As you can see they are almost perfect for small counts, but still pretty good for giant counts.

fiatjaf commented 2 weeks ago

Implementation here: https://github.com/nbd-wtf/go-nostr/blob/4532e79d8e52d105888b41d2563c21c8104ea510/nip45/hll.go

alexgleason commented 2 weeks ago

Well, that's pretty mind-blowing. :exploding_head:

:thinking:

It weirdly incentives PoW on the middle of the ID. The relay is responsible for preventing that. Existing measures (WoT) might be enough for some relays. But the default behavior is to trust not just the relay operator but also the users of that relay to not PoW the middle of the ID.

alexgleason commented 2 weeks ago

Why shouldn't the relay just generate a random number every time instead of inspecting the event itself? Then it's not idempotent but it prevents abuse.

fiatjaf commented 2 weeks ago

You can't generate a random number because each distinct item must yield the same number, therefore you need a hash of the item. The event id is already that hash, but yes, people can do PoW to make their reaction count more or something like that.

I considered letting each relay pick a different random offset of the id to count from, which would mitigate this, but in my tests that often overshoots the results by a lot when merging from multiple different sources that have used different offsets.

One thing we can do make all relays use the same offset for each query by making the offset be given by a hash of the <subscription_id>, for example (and then clients have to ensure they use the same subscription id for all relays they query). That is sad because it negates the possibility of having relays that only store an HLL value for each query and discards all events.

Another idea, maybe better, is to use a fixed offset like proposed here, but instead of using the event id, use the author pubkey. Although this makes it so some pubkeys will always have more weight than others when liking posts or following people, which is like creating a funny caste system within Nostr.

fiatjaf commented 2 weeks ago

OK, I think I got the solution: make the offset dependent on the filter, not the subscription id. Something like

Just checking for the first "#e", #p", "#a" or "#q" tag (in this order) will cover 99% of use cases, and if there is no unambiguous way to determine the offset, use a predefined hardcoded value.

v0l commented 2 weeks ago

wow, nice!

vitorpamplona commented 2 weeks ago

Very cool! But I do think this is highly gamefiable because Nostr is so open and the ID is not random at all. Even with the latest filter-based offsets, it's possible to run a PoW procedure on expected filters and significantly change the count for that filter.

The procedure must use the same offset for all relays for the merging math to work.

How about a sha256(id + subID) with the instruction that the subscription ID must be random and the same for all counting relays?

fiatjaf commented 2 weeks ago

If you're using the subid there is no need to hash anything, you can just assume it will be random enough. If it's not that's the client's choice and their problem.

DESCRIPTION OF THE TASK: List every username shown as having commented in the thread about HLL counting on Nostr, giving each one once, in order of first appearance.

RECORDS:
Calculated properties

PbZnS2 [P4/mmm], on the lattice of PbZnSe2 by GGA-PBEsol -> average DOS within approximately ±0.2 eV of the Fermi level 0.212 states/eV per atom, ⟨v_F⟩ 6.679 10⁵ m/s
Rh2Ag [P-3m1] by RPA@PBEsol (remark: doubtful: it includes the strain energy of another functional's geometry) -> heat of formation 0.17 eV per atom
C6H8N2O2 [P2_1/c], external pressure of 4 GPa by r2SCAN+rVV10 -> m_h* (harmonic average over directions) 1.933 m₀
NiAs-type PtBi by r²SCAN -> Θ_D (elastic) 178.5 K [observed: Debye temperature 158 K (from the low-temperature heat capacity, on a single crystal)]
KCN [Cc], external pressure of 0.5 GPa by GGA-PBEsol -> median optical excitation energy 9.705 eV
GdCdGa [P6_3/mmc], constrained to the GdZnGa lattice by SCAN+rVV10 -> net magnetic moment μ 2.50 μ_B/atom
K2TaBiSe6 [R3] by GGA-PBEsol (remark: doubtful: the cells may differ in a second way, such as a distortion that only some of them made, so their differences needn't come from the stated change) -> V/N 28.7 Å³/atom
Ti2Co3Al [P4/mmm] by GGA-PBEsol -> net magnetic moment μ 0.30 μ_B/atom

Simulation summary

Formula & Symmetry & Case & Theory & Remark & Result \\
\hline
(001)-oriented α-CrSr$_{2}$O$_{4}$ surface & No. 139 & 12.6 Å slab & PBEsol & - & density of electronic states g(E) within roughly 0.2 eV on either side of the Fermi level 0.401 states/eV per atom; DOS spin polarization near E$_{F}$ 91.33 %; largest local magnetic moment (spin contribution) 1.494 μ_B \\
HfZnCuLiS$_{4}$ & No. 16 & - & LDA & - & atomic volume 19.2 A^3/atom \\
Mo$_{2}$Ti$_{2}$N$_{3}$ & No. 139 & neutral $\mathrm{V_{N}}$ (next to 4 Mo and 2 Ti), 35-atom cell, μ$_{i}$ = μ$_{i}$(pure element) & MS-PBEl & doubtful: it includes the strain energy of another functional's geometry & defect formation enthalpy ΔH$_{f}$ 1.90 eV \\
CdLiCsO$_{2}$ & No. 12 & neutral $\mathrm{V_{Cd}}$, simulation box of 30 atoms & r²SCAN & - & total magnetization of the cell 2 μ_B; largest local magnetic moment (spin contribution) 0.421 μ_B \\
SnZrS$_{4}$ & No. 26 & - & HISS & - & calculated minimum direct band gap 2.133 eV \\
VMg$_{2}$Br$_{6}$ & No. 12 & 2D sheet, 2-layer stack & r²SCAN+D3(BJ) & - & largest local magnetic moment (spin contribution) 2.664 μ_B \\
Ni8Ge3Si & Imm2 & neutral Ni vacancy (site 1 of 5), 36-atom cell & optB86b-vdW & - & density of electronic states g(E) within roughly 0.4 eV on either side of the Fermi level 0.553 states/eV per atom \\
(100)-oriented ThCsS$_{2}$F surface & No. 11 & 7.9 Å slab & HSE06 & - & calculated minimum direct band gap 4.160 eV \\
TlCr5S8 & C2/m & neutral S vacancy (site 3 of 4), 28-atom cell, from the pure elements & HSE06 & not the ground state; doubtful: it includes the strain energy of another functional's geometry & defect formation enthalpy ΔH$_{f}$ 2.36 eV \\
In$_{2}$Cd$_{2}$Li$_{2}$Te$_{5}$Se & No. 1 & - & MACE-MPA-0 (machine-learned potential) & - & aggregate shear-wave velocity V$_{S}$ 1.586 km/s; Debye temperature derived from elastic moduli 164.1 K \\
In$_{5}$AlCo$_{8}$Mn$_{2}$ & No. 10 & - & PBEsol & - & atomic volume 13.3 A^3/atom \\
Mg3Sc4Cu & P4/mmm & - & MACE-MPA-0 (machine-learned potential) & - & atomic volume 22.0 A^3/atom \\
LaPtInGa2 & P4/nmm & - & HSE06 & - & calculated electronic band gap 0.00 eV \\
Rh$_{4}$NbHf$_{5}$ & No. 123 & - & MACE-MPA-0 (machine-learned potential) & - & elastic stiffness coefficient c$_{44}$ 45.75 GPa; Poisson's ratio from the Hill-averaged bulk and shear moduli 0.376; longitudinal wave velocity of the polycrystalline aggregate 4.153 km/s; aggregate shear-wave velocity V$_{S}$ 1.852 km/s; Debye temperature derived from elastic moduli 237.6 K \\
half-Heusler TiIrAs & F-43m & - & r²SCAN & - & atomic volume 17.1 A^3/atom \\
In$_{3}$Rh$_{3}$Nb$_{3}$Li$_{2}$Na & No. 44 & - & HSE06 & - & heat of formation -0.37 eV atom⁻¹ \\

Simulation summary

Within harmonic transition-state theory on r2SCAN+rVV10//rev-vdW-DF2, the splitting of surface-bound N$_{2}$H$_{4}$ into 2 surface-bound NH$_{2}$ fragments on the (111) face of iridium already carrying 7.8 NH per square nanometer (periodic surface cell of 1.03 square nanometres) (remark: the same calculation in rev-vdW-DF2 missed its lab check on clean surfaces' barriers; the layer rearranges into a higher form than its reference, and a lower one may exist; the barrier may be too high, as the path starts above the reactants' lowest state) is found to have a log10 of the rate constant of the forward reaction in s⁻¹ at 200 °C of 6.6, a log10 of the rate constant of the forward reaction in s⁻¹ at 300 °C of 7.6 and a log10 of the rate constant of the forward reaction in s⁻¹ at 400 °C of 8.3.
loss of one Cl atom from adsorbed SiCl$_{2}$OCH(CH$_{3}$)$_{2}$ to the surface, forming SiClOCH(CH$_{3}$)$_{2}$* and Cl*, on Si-terminated TiSi$_{2}$ (C54) (111) was studied in harmonic transition-state theory on rev-vdW-DF2 (remark: this method missed its lab check on barriers), where its log10 of the rate constant of the forward reaction in s⁻¹ at 200 °C equals 8.7, its log10 of the rate constant of the forward reaction in s⁻¹ at 300 °C equals 9.4, its log10 of the rate constant of the forward reaction in s⁻¹ at 400 °C equals 9.9 and its log10(k$_{rev}$/s⁻¹) at 300 °C, per site at unit coverages equals 11.5.
cyclo[C(CF$_{3}$)CHC(CF$_{3}$)OSiHO]_ads → cyclo[C(CF$_{3}$)CHC(CF$_{3}$)OSiO]_ads + H_ads at the rhodium (111) surface was studied in harmonic transition-state theory on rev-vdW-DF2 (remark: this method missed its lab check on barriers), where its log10 of the rate constant of the forward reaction in s⁻¹ at 200 °C equals 10.0, its log10 of the rate constant of the forward reaction in s⁻¹ at 300 °C equals 10.7, its log10 of the rate constant of the forward reaction in s⁻¹ at 400 °C equals 11.1 and its log10(k$_{rev}$/s⁻¹) at 300 °C, per site at unit coverages equals 11.4.
Within harmonic transition-state theory on optB88-vdW//rev-vdW-DF2, the elementary step SiClF$_{3}$* → SiF$_{3}$* + Cl* on Si-terminated MoSi$_{2}$(10$\bar{1}$1) (hexagonal phase) (remark: the same calculation in rev-vdW-DF2 missed its lab check on barriers) is found to have a log10 of the rate constant of the forward reaction in s⁻¹ at 200 °C of 4.1, a log10 of the rate constant of the forward reaction in s⁻¹ at 300 °C of 5.5, a log10 of the rate constant of the forward reaction in s⁻¹ at 400 °C of 6.5, a log10(k$_{rev}$/s⁻¹) at 300 °C, per site at unit coverages of -0.4 and a log10 of the reactive uptake coefficient per gas-surface collision at T = 300 °C of -7.3.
- IrAlF6 [R-3], neutral F vacancy, 32-atom cell: r2SCAN total spin moment ms of the cell 1 μ_B, largest local magnetic moment (spin contribution) 0.540 μ_B
- AgAlS2 [P3m1], Cr substituting for Ag, 1 in 9: r2SCAN+rVV10 total spin moment ms of the cell 5 μ_B, largest local magnetic moment (spin contribution) 3.970 μ_B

Zr5Sn3 (#193) / DFT (r2SCAN) / formation energy per atom -0.63 eV/atom [lab value: formation enthalpy -570 kJ/mol, or -0.738 eV per atom]
delta-AlO(OH) (#31) / hybrid DFT (HSE06) / cell parameter a 2.829 Å / unit-cell parameter b 4.230 Å / c 4.715 Å [lab value: a = 2.83 Å (single crystal, 295 K, single-crystal X-ray diffraction, on the paper's own axes)]
orthorhombic BaBr2 (Pnma) / BLYP / cell parameter a 8.546 Å / unit-cell parameter b 5.233 Å / c 10.356 Å [lab value: a = 8.276, b = 4.956, c = 9.919 Å (quoted from Brackett et al., on the paper's own axes)]
In(OH)3 (#148) / DFT (r2SCAN) / computed band-gap energy 3.54 eV [lab value: In(OH)3 (Im-3): band gap 5.17 eV]
monoclinic ZnAs2 / revPBE+D3 / cell volume per atom 22.7 Å³ per atom [lab value: volume 23.29 Å³/atom (diffraction)]
tetragonal Mn2B (I4/mcm) / PBE0 / magnetic moment 2.32 μB/atom
half-Heusler TiPtSn (F-43m) / SCAN / computed band-gap energy 1.05 eV
GdPd (Cmcm) / HSEsol / magnetic moment 3.67 μB/atom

DFT results

Compound	Space group	Functional	Bulk elastic modulus [GPa]
O6 Sn1 Sr2 Zr1	#225	rigid-ion Morse (force field)	167
Ag4 Al3 In1 Te8	#5	PET-OMat-S (machine-learned potential)	40
cubic strontium stannate	#221	MACE-MPA-0+D3(BJ) (machine-learned potential)	148
Ge5Si7	Cm	PET-OMat-S (machine-learned potential)	73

DFT results

crystal, symmetry, system, functional, remark, result, experimental value
Cu3ZnO4, Pmm2, -, r²SCAN, -, mean density of states in a window of roughly ±0.2 eV centred on E_F 0.465 states/eV per atom, -
CoNi3O4, P2/m, -, GGA-PBEsol, -, lattice constant a 5.080 Å; lattice parameter b 2.875 Å; lattice parameter c 5.103 Å; density 7.050 g/cm^3; average nearest-neighbor distance 2.060 Å; cell angle beta (conventional cell) 109.1 degrees, -
Bi2MnAlO6, P4/mmm, at 8 GPa, GGA-PBE, -, average volume per atom 10.9 A^3/atom, -
InGaAlN3, P3m1, -, GGA-PBEsol, -, G_Hill 82.20 GPa; modulus of elasticity (Hill average) 212.1 GPa; elastic tensor component C11 295.8 GPa; elastic tensor component C12 104.7 GPa; elastic tensor component C13 88.91 GPa, -
CuBiS₂, "Pnma, orthorhombic", +3.6% biaxial strain in the (001) plane, GGA-PBE, -, average volume per atom 23.1 A^3/atom, unstrained CuBiS2 (Pnma): volume 21.81 Å³/atom (diffraction)
KGeI₂Br, "P4/mmm, tetragonal", -, AM05, -, lowest ω_opt(Γ) (< 0 if imaginary) -74.79 cm⁻¹, -
NbPtAl₂, "I4̄m2, tetragonal", -, revPBE, -, mean density of states in a window of roughly ±0.2 eV centred on E_F 0.794 states/eV per atom; mean Fermi speed 3.267 10⁵ m/s, -
PbTiO3, Pm-3m, on the lattice of PbZrO3, HSEsol, -, theoretical minimum direct band gap 2.821 eV, -
PbZrO₃, "P4mm, tetragonal", +1% biaxial strain in the (001) plane, GGA-PBEsol, without LO-TO splitting, ω_max(Γ) 548 cm⁻¹, -
AlNiCu, "P3m1, trigonal", -, SevenNet-0 (machine-learned potential), -, elastic tensor component C44 54.21 GPa; Poisson's ratio (Voigt–Reuss–Hill average) 0.364; v_L (polycrystal) 5.569 km/s; v_t (polycrystal) 2.577 km/s; Debye temperature from elastic constants 372.3 K, -
MgHfO₃, "P4mm, tetragonal", on the lattice of MgTiO3, r²SCAN, -, theoretical band gap 2.76 eV, -
ZnO, "P6₃/mmc, hexagonal", -, PBE+D3(BJ), doubtful, lattice parameter c 6.143 Å, -
Cr₂WMoN₄, "Pmm2, orthorhombic", -, GGA-PBEsol, -, lattice constant a 2.797 Å; lattice parameter b 5.422 Å; lattice parameter c 4.778 Å; density 10.08 g/cm^3; average nearest-neighbor distance 2.069 Å; shortest center-to-vertex distance in the N coordination polyhedron 2.054 Å, -
anti-PbCl2-type Cs₂Se, -, started as P21/c, SevenNet-0 (machine-learned potential), -, average volume per atom 46.6 A^3/atom, -
NiAl₇, "I4/mmm, tetragonal", +3.6% biaxial strain in the (001) plane, GGA-PBEsol, -, average volume per atom 15.8 A^3/atom, -
Pb₂SeTe, "P4mm, tetragonal", +0.5% uniaxial strain along [001], r²SCAN, -, average volume per atom 32.8 A^3/atom, -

DFT results

1. cubic Mn4Be3Si3O12Te (P-43n, cubic): r2SCAN+U ΔE to next VB (same spin) 0.00 eV
2. monoclinic C12H12Br2N8 (C2/c, monoclinic): r²SCAN band gap Eg neglecting spin-orbit coupling (r2SCAN) 3.46 eV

Hf2ZrCN2 (P4/nmm), (001) surface, slab: large | r2SCAN | CO adsorption energy using the regularized-restored SCAN (r²SCAN) functional: -0.80 eV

Simulation summary

Mg₂SnNb₂O₈ (space group C2/c) by r²SCAN => cell volume per atom 12.5 Å3/atom
LiYPaS₄ (space group Imma) by r2SCAN+rVV10 => size of the spin moment per protactinium atom with spin-orbit interaction included 0.82 μB, net spin magnetisation including spin-orbit coupling 0.93 μB per formula unit
Ca₂PdGa₆ (space group P-3m1) by r²SCAN => absorptive part of the interband relative permittivity at 0.5 eV 77, absorptive part of the interband relative permittivity at 0.75 eV 66, absorptive part of the interband relative permittivity at 1 eV 58, absorptive part of the interband relative permittivity at 1.25 eV 47, absorptive part of the interband relative permittivity at 1.5 eV 31, absorptive part of the interband relative permittivity at 2 eV 19
Ni₂PdTe₄ (space group Fd-3m) by r²SCAN => volume scaling exponent of the magnetic moment 4.19, bulk modulus (K) 82.0 GPa
TeSeO (space group P21/m) by r2SCAN+rVV10 => volumetric mass density 5.98 g/cm3
LaPd₅P₂ (space group Immm) by r²SCAN => resistivity–mean free path product along the worst axis 23.6 ×10⁻¹⁶ Ω m²
CaLa₂Cu₂O₆ (space group I4/mmm) by r²SCAN => average Bader volume per Ca atom 11.0 Å3, average Bader volume per La atom 18.0 Å3, average Bader volume per Cu atom 9.6 Å3, average Bader volume per O atom 12.4 Å3
Sr₅Pb₃F (space group I4/mcm) by r²SCAN => Sr 4d partial density of states at the Fermi level per eV per Sr atom 0.31, Pb 6s partial density of states at the Fermi level per eV per Pb atom 0.003, Pb 6p partial density of states at the Fermi level per eV per Pb atom 0.79, F 2p partial density of states at the Fermi level per eV per F atom 0.007
CrCoP₂ (space group P2₁/m) by r²SCAN => elastic constant C44 64.8 GPa, elastic constant C55 116 GPa, elastic constant C66 119 GPa, elastic constant C15 -4.3 GPa, elastic constant C25 -2.1 GPa, elastic constant C35 -14.7 GPa
InGaSn₃ (space group P2₁/m) by r²SCAN => modulus of rigidity 7.4 GPa, Young's modulus E 21.0 GPa, Poisson ratio (ν) 0.41, volumetric mass density 6.69 g/cm3, bulk modulus (K) 39.3 GPa, AU 2.1
MnFeAl₂ (space group I4/mmm) by r²SCAN => DOS at the Fermi level 0.47 per eV per atom
Ti₄ZnGa₅ (space group P4/m) by r²SCAN => incompressibility 119 GPa
YScZn₂Sn₂ (space group P6₃/mmc) by r²SCAN => formation energy -0.58 eV atom⁻¹
Ag₆AuSn (space group Pmm2) by r²SCAN (remark: metallic, and in good metals electrons carry most of the heat) => ratio of bulk modulus to shear modulus 3.90, speed of longitudinal sound waves 3.50 km/s, transverse acoustic velocity 1.53 km/s, Debye velocity 1.73 km/s, Debye temperature 196 K, amorphous limit of the lattice thermal conductivity 0.53 W/m·K
Gd₄Po₃S₄ (space group C2/m) by r2SCAN+rVV10 => cell volume per atom 29.0 Å3/atom
NiPO₄ (space group P2₁/c) by r2SCAN+U => E above hull 207 meV atom⁻¹, volumetric mass density 2.79 g/cm3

PROBLEM SOLUTION:
- fiatjaf
- alexgleason
- v0l
- vitorpamplona